Excerpt provided =
┄┄┄┄┄┄┄┄┄┄┄┄┄┄┄┄┄┄┄┄

Archives Discussions

Raistmer · ‎02-24-2011

smth like CUDA's one for ATi GPUs

Does smth like CUDA Occupancy calculator exist for ATi GPUs?

Did AMD ever bother to create smth like this or maybe some third-party development?

Jawed · ‎02-28-2011

See section 4.9.2 in the APP OpenCL Programming Guide.

The basic fact is that there are 16384 GPRs, which are split evenly amongst hardware threads.

As well as the headline GPR allocation reported by SKA the clause-temporary GPRs need to be accounted for. On Evergreen series there can be up to 8 of these per work item. Earlier GPUs support 4. Cayman doesn't seem to use them (not seen any in SKA), not sure though.

So 8 GPRs per work item * 64 work items per hardware thread * 2 hardware threads in the pipeline = 1024 registers of maximum overhead from clause-temporary registers.

So subtract the actual clause temporary overhead from 16384 first, then you can perfom the simple division that tells you how many hardware threads (wavefronts) you'll get.

The numbers in the table look like they account for clause temporary registers, but it seems to be a generalisation for kernels that use 4 temporaries.

Raistmer · ‎02-28-2011

nVidia's table accounts for not only registers. But also for shared memory, max possible numbers of blocks in flight and so on. Yes, almost all this info can be found in manual (for HD5xxx, not for HD4xx, btw), but nVidia's representation makes life easier, while AMD again and again "says" RTFM ...

┄┄┄┄┄┄┄┄┄┄┄┄┄┄┄┄┄┄┄┄

Required work =
According to the forum thread on an occupancy calculator for ATi GPUs, which section of the APP OpenCL Programming Guide does Jawed point to? Please give only the section number.

Given material =
┄┄┄┄┄┄┄┄┄┄┄┄┄┄┄┄┄┄┄┄

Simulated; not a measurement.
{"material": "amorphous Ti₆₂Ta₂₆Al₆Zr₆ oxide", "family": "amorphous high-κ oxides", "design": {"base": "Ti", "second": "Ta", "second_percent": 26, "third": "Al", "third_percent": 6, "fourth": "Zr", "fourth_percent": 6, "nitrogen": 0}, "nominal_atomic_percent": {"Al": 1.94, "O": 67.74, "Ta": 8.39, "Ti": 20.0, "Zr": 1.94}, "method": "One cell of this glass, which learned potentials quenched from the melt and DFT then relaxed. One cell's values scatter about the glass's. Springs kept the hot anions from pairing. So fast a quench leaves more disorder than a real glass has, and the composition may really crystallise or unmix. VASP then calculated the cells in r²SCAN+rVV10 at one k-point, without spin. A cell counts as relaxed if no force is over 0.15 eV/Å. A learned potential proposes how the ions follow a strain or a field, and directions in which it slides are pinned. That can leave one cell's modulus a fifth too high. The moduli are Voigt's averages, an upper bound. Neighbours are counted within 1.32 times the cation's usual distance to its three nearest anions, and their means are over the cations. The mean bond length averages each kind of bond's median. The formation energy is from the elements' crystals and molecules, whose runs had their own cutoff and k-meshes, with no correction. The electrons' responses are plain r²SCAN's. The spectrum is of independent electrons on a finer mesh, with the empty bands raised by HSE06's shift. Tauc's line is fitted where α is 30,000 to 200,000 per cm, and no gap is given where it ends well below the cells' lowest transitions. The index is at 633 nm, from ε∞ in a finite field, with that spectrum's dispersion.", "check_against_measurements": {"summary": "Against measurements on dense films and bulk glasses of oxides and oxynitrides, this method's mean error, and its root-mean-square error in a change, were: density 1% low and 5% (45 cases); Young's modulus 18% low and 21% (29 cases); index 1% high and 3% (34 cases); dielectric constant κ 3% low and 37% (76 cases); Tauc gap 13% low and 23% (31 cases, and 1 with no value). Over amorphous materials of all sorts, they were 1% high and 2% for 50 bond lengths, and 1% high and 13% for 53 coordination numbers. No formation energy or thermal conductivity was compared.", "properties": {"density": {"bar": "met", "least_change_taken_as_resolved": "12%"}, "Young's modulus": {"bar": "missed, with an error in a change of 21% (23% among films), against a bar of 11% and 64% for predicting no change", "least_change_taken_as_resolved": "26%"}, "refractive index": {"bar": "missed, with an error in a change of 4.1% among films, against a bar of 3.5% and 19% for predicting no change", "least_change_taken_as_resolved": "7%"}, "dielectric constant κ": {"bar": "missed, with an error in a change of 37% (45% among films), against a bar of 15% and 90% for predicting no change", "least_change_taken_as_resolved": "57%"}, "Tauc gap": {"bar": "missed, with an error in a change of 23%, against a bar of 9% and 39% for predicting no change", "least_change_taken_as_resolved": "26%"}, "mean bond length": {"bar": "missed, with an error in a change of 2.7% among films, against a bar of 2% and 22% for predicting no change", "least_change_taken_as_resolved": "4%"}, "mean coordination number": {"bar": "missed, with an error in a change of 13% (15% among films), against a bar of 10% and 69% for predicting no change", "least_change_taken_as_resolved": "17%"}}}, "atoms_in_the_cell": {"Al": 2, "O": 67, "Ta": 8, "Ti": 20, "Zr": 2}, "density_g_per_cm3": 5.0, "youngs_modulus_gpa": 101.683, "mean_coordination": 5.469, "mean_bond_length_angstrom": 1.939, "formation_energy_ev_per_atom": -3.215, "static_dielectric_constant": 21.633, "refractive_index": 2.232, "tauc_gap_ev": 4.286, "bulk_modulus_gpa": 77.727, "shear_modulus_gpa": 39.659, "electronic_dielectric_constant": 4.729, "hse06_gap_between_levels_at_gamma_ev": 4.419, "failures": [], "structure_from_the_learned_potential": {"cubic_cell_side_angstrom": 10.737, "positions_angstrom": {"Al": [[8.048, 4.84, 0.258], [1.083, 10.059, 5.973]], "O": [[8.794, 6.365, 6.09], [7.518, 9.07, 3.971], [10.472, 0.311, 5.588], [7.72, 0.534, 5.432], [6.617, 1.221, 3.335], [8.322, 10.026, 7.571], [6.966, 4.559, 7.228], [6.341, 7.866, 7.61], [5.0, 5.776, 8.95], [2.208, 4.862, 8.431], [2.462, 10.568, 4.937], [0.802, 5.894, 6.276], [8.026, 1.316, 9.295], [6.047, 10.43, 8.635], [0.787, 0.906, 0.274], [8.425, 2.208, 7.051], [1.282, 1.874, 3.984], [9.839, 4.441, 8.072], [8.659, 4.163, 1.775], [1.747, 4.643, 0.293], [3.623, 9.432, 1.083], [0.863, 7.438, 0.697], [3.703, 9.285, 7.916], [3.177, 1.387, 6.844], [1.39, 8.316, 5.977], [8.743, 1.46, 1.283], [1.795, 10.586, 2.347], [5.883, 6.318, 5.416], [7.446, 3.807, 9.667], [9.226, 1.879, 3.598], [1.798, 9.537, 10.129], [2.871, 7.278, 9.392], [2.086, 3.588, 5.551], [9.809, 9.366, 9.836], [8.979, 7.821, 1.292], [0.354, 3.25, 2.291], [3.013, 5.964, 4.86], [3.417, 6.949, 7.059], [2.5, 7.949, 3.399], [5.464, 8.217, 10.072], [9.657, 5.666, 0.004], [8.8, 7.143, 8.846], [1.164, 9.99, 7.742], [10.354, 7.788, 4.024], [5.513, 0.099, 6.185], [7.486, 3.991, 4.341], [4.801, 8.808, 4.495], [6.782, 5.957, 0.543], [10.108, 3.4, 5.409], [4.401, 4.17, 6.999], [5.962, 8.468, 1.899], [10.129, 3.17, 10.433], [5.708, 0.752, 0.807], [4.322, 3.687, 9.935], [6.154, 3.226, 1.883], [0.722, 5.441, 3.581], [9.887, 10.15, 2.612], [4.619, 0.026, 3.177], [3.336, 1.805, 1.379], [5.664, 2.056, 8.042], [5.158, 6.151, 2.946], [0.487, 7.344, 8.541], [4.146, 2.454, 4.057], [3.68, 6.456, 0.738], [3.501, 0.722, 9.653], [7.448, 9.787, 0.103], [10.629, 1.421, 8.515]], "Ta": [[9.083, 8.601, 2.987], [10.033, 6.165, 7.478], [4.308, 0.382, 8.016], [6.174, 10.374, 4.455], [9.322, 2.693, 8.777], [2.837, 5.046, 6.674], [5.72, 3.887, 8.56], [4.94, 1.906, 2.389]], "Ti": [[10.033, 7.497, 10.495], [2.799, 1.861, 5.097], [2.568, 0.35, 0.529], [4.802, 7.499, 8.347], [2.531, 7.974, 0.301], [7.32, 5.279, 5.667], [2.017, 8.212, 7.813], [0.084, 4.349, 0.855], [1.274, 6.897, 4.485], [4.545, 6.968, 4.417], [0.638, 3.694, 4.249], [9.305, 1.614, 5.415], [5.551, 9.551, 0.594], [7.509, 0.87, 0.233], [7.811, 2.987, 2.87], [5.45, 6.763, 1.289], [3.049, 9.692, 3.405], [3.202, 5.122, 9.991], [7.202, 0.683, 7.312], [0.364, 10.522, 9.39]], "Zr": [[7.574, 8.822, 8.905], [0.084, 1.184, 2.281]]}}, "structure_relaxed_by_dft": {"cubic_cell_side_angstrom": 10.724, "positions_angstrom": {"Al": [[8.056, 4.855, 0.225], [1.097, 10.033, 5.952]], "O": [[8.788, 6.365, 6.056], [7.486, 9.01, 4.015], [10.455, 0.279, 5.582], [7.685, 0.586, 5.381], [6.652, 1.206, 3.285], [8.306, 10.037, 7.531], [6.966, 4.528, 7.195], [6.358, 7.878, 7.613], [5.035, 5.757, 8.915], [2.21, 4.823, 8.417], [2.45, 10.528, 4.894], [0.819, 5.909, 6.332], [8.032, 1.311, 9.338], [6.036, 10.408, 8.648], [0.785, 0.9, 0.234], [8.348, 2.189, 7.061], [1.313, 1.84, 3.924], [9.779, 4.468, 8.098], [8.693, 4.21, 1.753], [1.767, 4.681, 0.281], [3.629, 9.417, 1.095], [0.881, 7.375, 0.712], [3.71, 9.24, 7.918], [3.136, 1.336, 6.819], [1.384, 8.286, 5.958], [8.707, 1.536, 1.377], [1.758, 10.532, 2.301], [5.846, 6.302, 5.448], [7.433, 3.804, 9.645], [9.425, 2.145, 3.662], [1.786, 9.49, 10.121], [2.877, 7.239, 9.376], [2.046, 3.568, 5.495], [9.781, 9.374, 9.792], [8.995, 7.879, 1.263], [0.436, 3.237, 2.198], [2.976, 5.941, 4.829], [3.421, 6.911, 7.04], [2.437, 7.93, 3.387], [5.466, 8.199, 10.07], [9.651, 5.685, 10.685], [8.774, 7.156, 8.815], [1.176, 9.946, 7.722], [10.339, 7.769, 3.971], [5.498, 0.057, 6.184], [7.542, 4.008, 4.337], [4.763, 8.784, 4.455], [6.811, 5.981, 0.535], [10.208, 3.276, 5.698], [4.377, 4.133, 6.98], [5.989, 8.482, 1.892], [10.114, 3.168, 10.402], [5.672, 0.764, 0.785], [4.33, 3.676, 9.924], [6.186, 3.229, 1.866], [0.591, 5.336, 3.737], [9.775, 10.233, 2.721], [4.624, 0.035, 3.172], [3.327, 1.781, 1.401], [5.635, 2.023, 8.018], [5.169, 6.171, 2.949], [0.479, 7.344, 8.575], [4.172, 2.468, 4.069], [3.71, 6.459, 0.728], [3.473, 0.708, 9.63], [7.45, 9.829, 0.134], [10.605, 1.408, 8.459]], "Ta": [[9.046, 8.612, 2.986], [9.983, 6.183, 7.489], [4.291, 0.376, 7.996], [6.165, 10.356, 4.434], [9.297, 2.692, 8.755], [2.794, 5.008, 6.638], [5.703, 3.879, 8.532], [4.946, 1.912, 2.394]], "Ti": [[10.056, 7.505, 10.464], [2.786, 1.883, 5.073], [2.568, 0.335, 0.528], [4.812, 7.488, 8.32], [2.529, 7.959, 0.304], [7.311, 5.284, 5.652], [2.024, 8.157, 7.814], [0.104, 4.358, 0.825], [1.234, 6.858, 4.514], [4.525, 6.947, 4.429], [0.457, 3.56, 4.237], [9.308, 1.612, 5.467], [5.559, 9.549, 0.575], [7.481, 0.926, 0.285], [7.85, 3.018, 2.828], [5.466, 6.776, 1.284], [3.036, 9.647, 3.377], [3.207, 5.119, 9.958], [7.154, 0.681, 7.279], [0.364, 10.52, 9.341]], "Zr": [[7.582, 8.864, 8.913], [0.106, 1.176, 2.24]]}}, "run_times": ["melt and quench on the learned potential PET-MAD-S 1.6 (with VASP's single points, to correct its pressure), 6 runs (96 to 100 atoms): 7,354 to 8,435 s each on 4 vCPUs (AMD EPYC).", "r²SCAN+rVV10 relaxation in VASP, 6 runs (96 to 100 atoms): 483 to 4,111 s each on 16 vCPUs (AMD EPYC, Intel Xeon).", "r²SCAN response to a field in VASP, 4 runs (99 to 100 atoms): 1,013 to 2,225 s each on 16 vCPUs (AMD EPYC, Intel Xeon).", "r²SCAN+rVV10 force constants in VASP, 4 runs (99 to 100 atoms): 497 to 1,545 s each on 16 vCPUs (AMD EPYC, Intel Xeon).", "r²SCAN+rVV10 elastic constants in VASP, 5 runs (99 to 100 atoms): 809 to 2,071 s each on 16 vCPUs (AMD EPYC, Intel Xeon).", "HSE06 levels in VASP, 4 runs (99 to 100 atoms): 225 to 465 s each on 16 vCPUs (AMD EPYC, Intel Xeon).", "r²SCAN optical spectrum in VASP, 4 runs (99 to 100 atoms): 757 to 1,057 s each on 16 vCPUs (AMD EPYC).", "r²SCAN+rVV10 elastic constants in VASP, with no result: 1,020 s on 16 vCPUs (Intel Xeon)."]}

┄┄┄┄┄┄┄┄┄┄┄┄┄┄┄┄┄┄┄┄

Task solution =
4.9.2